## Task statement
Please copy the listing below in its entirety, without alteration.

## Dataset section
-1.53}, "notes_on_the_results": {"doubts": ["Its reaction energy is that of a lower form of the product, to which no way was calculated."]}}], "notes_on_the_results": {"doubts": ["One of the face's protons moved to, or well towards, another atom under the bound molecule. The binding includes that, and no barrier to it was searched for."]}}}, "comparison": {"about": "These are calculated steps on ideal slabs, and no forecast of whether or where a film grows, even where the methods agree. A rule that we built on such steps called 22 of 50 published cases of selective deposition rightly (44%), where always saying “no selectivity” gets 25. What follows comes from the same states as the rates above. The precursor's uptake is how often an empty site gains it for at least a second. Where the bound molecule stays that long, every collision is assumed to count, less any that a calculated saddle before that state turns back. Otherwise it's the collisions times the chance of its likeliest reaction that leaves its central atom there. It has a range where a product can fall back or carry that atom off, or where the whole molecule, if it ignored its neighbours, would fill most sites but leaves within a second, as the further step that uses that state up takes a second or no time.", "log10_of_the_precursor's_uptake_on_Cu(111)_over_that_on_Al₂O₃": {"r²SCAN+rVV10": ["-7.4 to -2.7", "-8.1 to -3.0", "-6.9 to -2.6"], "rev-vdW-DF2": ["-12.6 to -7.0", "-10.5 to -5.7", "-8.7 to -4.6"], "optB88-vdW": ["-11.8 to -6.1", "-10.9 to -6.0", "-9.8 to -5.7"], "spread": [5.2, 3.0, 3.1]}, "at_250_C": "By r²SCAN+rVV10, on Cu(111) the precursor is taken up by reacting (HfCp₂Me₂ → C₁₂H₁₅Hf* + H*, by C–H scission), at about 10^-4 s⁻¹, or at very roughly 10^1 s⁻¹ if the product of another path (HfCp₂Me₂ → HfC₁₁H₁₃* + CH₃*), which can fall back, is used up at once. On Cu(111) that holds only if the H that it loses doesn't return, which is unlikely unless it reacts further, as the step is uphill in free energy even with that H gone as H₂. On Al₂O₃ the precursor is taken up by reacting (O–H* + HfCp₂Me₂ → O–Hf(C₅H₅)₂Me* + CH₄), at about 10^4 s⁻¹. Its calculated uptake is at least tenfold faster on Al₂O₃ by all 3 methods."}, "run_times": {"about": "Measured hours of all the calculations that this pair draws on, most of which other records share. A card is a GPU.", "programs": ["dft", "dft", "PET-MAD-S 1.6.0", "dft-python", "simple-dftd3 1.7"], "r²SCAN+rVV10": {"core_hours": 1019.8}, "rev-vdW-DF2": {"core_hours": 68.86}, "optB88-vdW": {"core_hours": 63.19}, "HSE06-D3(BJ)": {"core_hours": 16.9, "card_hours": 0.01}, "ωB97M-V": {"core_hours": 70.07, "card_hours": 0.01}, "searches, and other runs": {"core_hours": 305.94, "card_hours": 0.13}}}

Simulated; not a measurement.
{"series": "the O vacancy in a stack of amorphous Al₂O₃ on amorphous SiO₂, by its depth at interface 1, amorphous Al₂O₃ under amorphous SiO₂", "what_changes": "its depth, and with it the local bonds and strain, and the potential of any built-in field, which in a glass is an accident of this small cell", "about": "These values are gathered from the members' own records, and the series may have further members that aren't given here. A pair of members is compared in the methods that have both. The methods disagree on it if two put it in opposite orders, each by more than any stated margin, and it's otherwise too close to tell if one is within that margin. Signs are counted likewise. A percentage is null where the mean size is within the margin. Agreement between methods doesn't show that they're right.", "quantities": [{"quantity": "the level +2/+1, in eV over the valence edge of amorphous Al₂O₃", "methods_and_checks": ["Plane-wave PAW DFT, with waves that fade out about a cutoff of 510 eV and end at 561, the one k-point (¼, ¼, ¼) and 0.01 eV of Gaussian smearing. The meta-GGA r²SCAN and the screened hybrid HSE06 each relaxed all the atoms, at a fixed lattice. Each cell is a periodic stack of 200 to 350 atoms or so, and a charge's images are corrected for in a model of layered dielectrics. Each charge has the lowest form that a search found near that site with the charge kept at the defect. Where a level lies outside the stack's gap, one of its charges is only metastable, and may lie several eV over a form that gives its carrier to the bands. A layer's band edges are calculated apart, in the same functional on a k-mesh, and lined up by the potential at its inner atoms. They are the bulk material's, and lack a thin layer's confinement, though a monolayer's are those of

## Answer area
-1.53}, "notes_on_the_results": {"doubts": ["Its reaction energy is that of a lower form of the product, to which no way was calculated."]}}], "notes_on_the_results": {"doubts": ["One of the face's protons moved to, or well towards, another atom under the bound molecule. The binding includes that, and no barrier to it was searched for."]}}}, "comparison": {"about": "These are calculated steps on ideal slabs, and no forecast of whether or where a film grows, even where the methods agree. A rule that we built on such steps called 22 of 50 published cases of selective deposition rightly (44%), where always saying “no selectivity” gets 25. What follows comes from the same states as the rates above. The precursor's uptake is how often an empty site gains it for at least a second. Where the bound molecule stays that long, every collision is assumed to count, less any that a calculated saddle before that state turns back. Otherwise it's the collisions times the chance of its likeliest reaction that leaves its central atom there. It has a range where a product can fall back or carry that atom off, or where the whole molecule, if it ignored its neighbours, would fill most sites but leaves within a second, as the further step that uses that state up takes a second or no time.", "log10_of_the_precursor's_uptake_on_Cu(111)_over_that_on_Al₂O₃": {"r²SCAN+rVV10": ["-7.4 to -2.7", "-8.1 to -3.0", "-6.9 to -2.6"], "rev-vdW-DF2": ["-12.6 to -7.0", "-10.5 to -5.7", "-8.7 to -4.6"], "optB88-vdW": ["-11.8 to -6.1", "-10.9 to -6.0", "-9.8 to -5.7"], "spread": [5.2, 3.0, 3.1]}, "at_250_C": "By r²SCAN+rVV10, on Cu(111) the precursor is taken up by reacting (HfCp₂Me₂ → C₁₂H₁₅Hf* + H*, by C–H scission), at about 10^-4 s⁻¹, or at very roughly 10^1 s⁻¹ if the product of another path (HfCp₂Me₂ → HfC₁₁H₁₃* + CH₃*), which can fall back, is used up at once. On Cu(111) that holds only if the H that it loses doesn't return, which is unlikely unless it reacts further, as the step is uphill in free energy even with that H gone as H₂. On Al₂O₃ the precursor is taken up by reacting (O–H* + HfCp₂Me₂ → O–Hf(C₅H₅)₂Me* + CH₄), at about 10^4 s⁻¹. Its calculated uptake is at least tenfold faster on Al₂O₃ by all 3 methods."}, "run_times": {"about": "Measured hours of all the calculations that this pair draws on, most of which other records share. A card is a GPU.", "programs": ["dft", "dft", "PET-MAD-S 1.6.0", "dft-python", "simple-dftd3 1.7"], "r²SCAN+rVV10": {"core_hours": 1019.8}, "rev-vdW-DF2": {"core_hours": 68.86}, "optB88-vdW": {"core_hours": 63.19}, "HSE06-D3(BJ)": {"core_hours": 16.9, "card_hours": 0.01}, "ωB97M-V": {"core_hours": 70.07, "card_hours": 0.01}, "searches, and other runs": {"core_hours": 305.94, "card_hours": 0.13}}}

Simulated; not a measurement.
{"series": "the O vacancy in a stack of amorphous Al₂O₃ on amorphous SiO₂, by its depth at interface 1, amorphous Al₂O₃ under amorphous SiO₂", "what_changes": "its depth, and with it the local bonds and strain, and the potential of any built-in field, which in a glass is an accident of this small cell", "about": "These values are gathered from the members' own records, and the series may have further members that aren't given here. A pair of members is compared in the methods that have both. The methods disagree on it if two put it in opposite orders, each by more than any stated margin, and it's otherwise too close to tell if one is within that margin. Signs are counted likewise. A percentage is null where the mean size is within the margin. Agreement between methods doesn't show that they're right.", "quantities": [{"quantity": "the level +2/+1, in eV over the valence edge of amorphous Al₂O₃", "methods_and_checks": ["Plane-wave PAW DFT, with waves that fade out about a cutoff of 510 eV and end at 561, the one k-point (¼, ¼, ¼) and 0.01 eV of Gaussian smearing. The meta-GGA r²SCAN and the screened hybrid HSE06 each relaxed all the atoms, at a fixed lattice. Each cell is a periodic stack of 200 to 350 atoms or so, and a charge's images are corrected for in a model of layered dielectrics. Each charge has the lowest form that a search found near that site with the charge kept at the defect. Where a level lies outside the stack's gap, one of its charges is only metastable, and may lie several eV over a form that gives its carrier to the bands. A layer's band edges are calculated apart, in the same functional on a k-mesh, and lined up by the potential at its inner atoms. They are the bulk material's, and lack a thin layer's confinement, though a monolayer's are those of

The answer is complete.